March 6 (Bloomberg) — Liquefied natural gas suppliers are readying for increased demand from European countries seeking to diversify access to the fuel amid concern about Russian shipments after its military intervention in Ukraine.

Hoegh LNG Holdings Ltd. and Golar LNG Ltd. this week predicted gains from the dispute in Ukraine, the transit country for more than 15 percent of Europe’s gas use. Demand may boost the need for floating LNG import terminals such as the one Hoegh will deliver to Lithuania this year, Chief Executive Officer Sveinung Stoehle said.

“It will create an extra push in demand,” he said in an interview in Oslo yesterday. “It will put even more focus on energy independence, especially on gas. The only way you can be independent on gas is to import LNG.”

Concern about supply disruptions are showing across the gas market. Exports from Russia to Europe jumped to the highest level in three weeks as buyers built up stocks while U.K. gas prices on March 3 posted the biggest gain since 2011.

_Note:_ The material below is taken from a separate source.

0.3345, 0.6328, 0.5005], ["O", 0.6001, 0.6719, 0.5727], ["O", 0.8541, 0.1943, 0.5971], ["Al", 0.5254, 0.5039, 0.5276], ["O", 0.0963, 0.6458, 0.8498], ["Al", 0.4576, 0.2557, 0.3738], ["Al", 0.0515, 0.3881, 0.464], ["O", 0.087, 0.9092, 0.5942], ["Al", 0.8087, 0.4295, 0.5119], ["Al", 0.1159, 0.1859, 0.398], ["Al", 0.222, 0.2093, 0.4938], ["O", 0.1043, 0.3132, 0.3551], ["Al", 0.4349, 0.236, 0.6207], ["Al", 0.3858, 0.7282, 0.7576], ["O", 0.0828, 0.5877, 0.6304], ["O", 0.4012, 0.0834, 0.3946], ["O", 0.3373, 0.838, 0.4002], ["O", 0.3682, 0.8864, 0.6194], ["Al", 0.9844, 0.1435, 0.5968], ["Al", 0.2652, 0.9481, 0.4339], ["O", 0.483, 0.747, 0.4686], ["Al", 0.6653, 0.3333, 0.7995], ["Al", 0.6867, 0.1498, 0.7139], ["O", 0.8322, 0.0616, 0.3283], ["Al", 0.9642, 0.0157, 0.3066], ["O", 0.0675, 0.571, 0.3698], ["O", 0.6057, 0.1382, 0.8116], ["O", 0.284, 0.3106, 0.8434], ["O", 0.3991, 0.7286, 0.8891], ["O", 0.8007, 0.3757, 0.5857], ["O", 0.5991, 0.979, 0.5564], ["Al", 0.1497, 0.3111, 0.2859], ["O", 0.3171, 0.2876, 0.3856], ["O", 0.0155, 0.5581, 0.7373], ["Al", 0.7311, 0.1256, 0.2949], ["Al", 0.0118, 0.6524, 0.68], ["O", 0.5087, 0.1668, 0.5745], ["O", 0.5572, 0.0276, 0.3132], ["Al", 0.5344, 0.6498, 0.637], ["O", 0.9213, 0.8308, 0.4936], ["Al", 0.267, 0.6935, 0.8464], ["O", 0.0927, 0.8142, 0.4175], ["Al", 0.2732, 0.6919, 0.6242], ["Al", 0.2415, 0.3944, 0.7966], ["O", 0.61, 0.0993, 0.6534], ["Al", 0.5377, 0.6731, 0.4191], ["Al", 0.9873, 0.3875, 0.3473], ["O", 0.5438, 0.7107, 0.7631], ["O", 0.7865, 0.1777, 0.2322], ["O", 0.5934, 0.3559, 0.6489], ["Al", 0.6853, 0.892, 0.7682], ["O", 0.6616, 0.8083, 0.3789], ["Al", 0.7919, 0.6704, 0.4662], ["O", 0.0695, 0.1438, 0.2632], ["O", 0.9357, 0.7412, 0.7897], ["O", 0.6382, 0.6043, 0.28], ["O", 0.2831, 0.5756, 0.798], ["O", 0.0296, 0.1002, 0.6602], ["Al", 0.7286, 0.4748, 0.6079], ["O", 0.6943, 0.9565, 0.8302], ["Al", 0.7098, 0.3917, 0.3338], ["O", 0.3496, 0.5759, 0.6297], ["O", 0.3517, 0.3843, 0.7442], ["O", 0.8066, 0.3036, 0.3236], ["Al", 0.7672, 0.9875, 0.3913], ["O", 0.0555, 0.8386, 0.6955], ["Al", 0.9538, 0.6447, 0.3938], ["Al", 0.372, 0.2192, 0.8483], ["Al", 0.2858, 0.4269, 0.5898], ["O", 0.8615, 0.5537, 0.4596], ["O", 0.8549, 0.9578, 0.5752], ["Al", 0.7257, 0.2368, 0.4254], ["O", 0.8587, 0.9474, 0.7462], ["Al", 0.3004, 0.1965, 0.7345], ["O", 0.6916, 0.497, 0.5439], ["O", 0.6536, 0.057, 0.411], ["O", 0.5544, 0.5428, 0.3762], ["O", 0.5905, 0.575, 0.6842], ["Al", 0.2409, 0.654, 0.3979], ["Al", 0.3752, 0.4576, 0.3575], ["O", 0.855, 0.4167, 0.8089], ["Al", 0.4881, 0.9857, 0.3737], ["O", 0.3733, 0.9929, 0.4971], ["Al", 0.9746, 0.61, 0.803], ["O", 0.6116, 0.6042, 0.4714], ["O", 0.1035, 0.1325, 0.5475], ["O", 0.534, 0.325, 0.3108], ["O", 0.3573, 0.5947, 0.3821], ["O", 0.4022, 0.1652, 0.779], ["O", 0.0562, 0.4063, 0.2771], ["Al", 0.6708, 0.8657, 0.575], ["Al", 0.5041, 0.439, 0.2659], ["O", 0.8304, 0.569, 0.6632], ["O", 0.8663, 0.2104, 0.7207], ["O", 0.3046, 0.7181, 0.5517], ["O", 0.8465, 0.7432, 0.4025], ["Al", 0.6811, 0.4562, 0.7037], ["O", 0.3019, 0.1356, 0.6688], ["O", 0.3494, 0.7514, 0.6948], ["O", 0.1192, 0.0797, 0.7498], ["Al", 0.4149, 0.0221, 0.8153], ["Al", 0.4877, 0.1812, 0.5067], ["Al", 0.9943, 0.9388, 0.5465], ["O", 0.3394, 0.0551, 0.8678], ["Al", 0.9879, 0.8871, 0.7524], ["O", 0.3365, 0.4164, 0.2906], ["Al", 0.502, 0.9109, 0.6666], ["Al", 0.9727, 0.3878, 0.5883], ["O", 0.8249, 0.568, 0.3426], ["O", 0.4125, 0.2892,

The events in Ukraine may reverse a “marked drop-down in LNG shipping into Europe,” Brian Tienzo, Chief Financial Officer at Golar LNG, said in an interview yesterday at a DNB ASA conference in Oslo. “With the Ukrainian events coming through, there might be a need for the Europeans to actually take in the stock.”

German Demand

Russia shipped 505 million cubic meters of gas to Europe, excluding Baltic countries, on March 4, the highest level since Feb. 7, according to data from CDU-TEK, a unit of the Russian Energy Ministry.

LNG exports from the U.S., which is building plants to ship the fuel after a boom in production, will boost global annual supply by about 40 million metric tons in 2017 from 250 million, Stoehle said. That’s creating demand for import terminals and tankers that will extend to European nations such as Ukraine, Belarus, Romania, Italy and Croatia, he said.

While he doesn’t see a major effect, Golar’s Tienzo said there could be long-term changes in the European gas market stemming from the crisis.

“Germany is one that you can look at,” he said. “They don’t have as many nuclear power generators that they can rely on, and they may feel that actually what they need to do is spread out their sources” of natural gas.

Cold War

If the Ukraine crisis escalates into a new “cold war,” more nations may consider increasing LNG imports, with European facilities operating at roughly a third of capacity at the moment, said Dragos Talvescu, a partner at Oslo-based consultant Sund Energy. In the meantime, Europe can’t afford to turn down cheaper Russian gas, while LNG sellers look for higher prices in Asia, he said.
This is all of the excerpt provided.